The company took an interesting, and ultimately very effective, line of attack against the botnet. In addition to remotely removing the malware itself from as many computers as possible, Microsoft also wiped out copies of Tor in a bid to stop the malware from communicating and spreading.
It was possible to identify which machines had Tor installed by the malware — rather than those whose owners had purposely installed it — by detecting which folder it had been installed to. Tor can be installed anywhere, of course, but most people stick to the default folder, or use one of a few common variants. When installed by malware, Tor was installed in a strange location.
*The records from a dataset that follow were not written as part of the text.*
None of the values below was calculated or measured; each is a machine-learned estimate of what the named method would yield. Some random noise has been added.

If you need the pairing energy for neutral pair from neutral constituents (positive = bound) for the Hf_i-As_Si complex in zinc-blende Si0.5Ge0.5 (F-43m, ordered arrangement of the alloy atoms), ML-HSE06 gives 0.7 eV.
The predicted binding energy (positive if they attract) (between neutral defects) for a tantalum dopant on a silicon site complexed with a tantalum dopant on a germanium site in zinc-blende Si0.5Ge0.5 (F-43m, compositionally ordered alloy), using ML-HSE06, is about 2.22 eV.
In this work, the pairing energy (energy cost of separating the pair) for neutral pair from neutral constituents for a complex of a substitutional Li atom and a substitutional Na atom in α-germanium at the ML-HSE06 level is 2.2 eV.
ML-HSE06 puts the total binding energy for a vacancy with one Se and one Te on neighbouring lattice sites in silicon (remark: all defects neutral) at about 5.5 eV.
Next is a V_Si-Y_Si pair in zinc-blende Si0.5Ge0.5 (F-43m, no. 216, modeled as an ordered alloy), where ML-HSE06 puts the binding energy (positive if they attract) (between neutral defects) at about 3.00 eV.
The ML-HSE06 prediction for the attachment energy (one extra neutral interstitial joining a neutral cluster, positive if bound) of the vacancy-dopant cluster Si2V in germanium after capturing Mo at an interstitial site is about 3.5 eV.
For Cr on Ge's site next to Li on Ge's site in diamond-cubic Ge (Fd-3m), the binding energy (positive if they attract) (between neutral defects) at the ML-HSE06 level of theory is 1.4 eV.
In this work, the binding energy (positive if they attract) (between neutral defects) for the Zn interstitial complexed with a H dopant on a Si site in zinc-blende Si0.5Ge0.5 (No. 216, chemically ordered alloy) at the ML-HSE06 level is 3.51 eV.
Our ML-HSE06 estimate of the pairing energy (energy cost of separating the pair) for neutral defects for the F_Si-Ag_Si associate in zincblende Si0.5Ge0.5 (long-range-ordered alloy) is 1.52 eV.
System: the complex formed by Cl in an interstitial position and Hf in an interstitial position in diamond cubic Si; functional: ML-HSE06; Eb (neutral pair from neutral constituents, positive = bound): 0.9 eV.
The ML-HSE06 data give the binding energy (neutral pair from neutral constituents, isolated defects minus complex) for a pair made of Ca substituting for Ge and a Ru interstitial (Ca(Ge)–Ru(i)) in zincblende SiGe (F-43m, alloy with ordered site occupancy) as 2.8 eV.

In this instance it was very helpful that Microsoft could detect the presence of a particular piece of software and remove it from computers without the owners being aware of anything that was taking place.
How do you feel about this capable of Microsoft? It is worrying or reassuring that the company is able to remove software from your computer? Looked at in terms of malware, few people would have a problem with having their system protected for them, but Tor also has plenty of legitimate uses — it is fair to have software uninstalled without consent?
Since posting this article, we have spoken with Microsoft who want to make clear that Tor was not in fact removed from any computers — the original source was incorrect. A Microsoft spokesperson said: “Microsoft Malware Protection Center has protections to remove the services started by the Sefnit malware, but it does not uninstall Tor, remove any Tor binaries, or prevent users from using Tor.”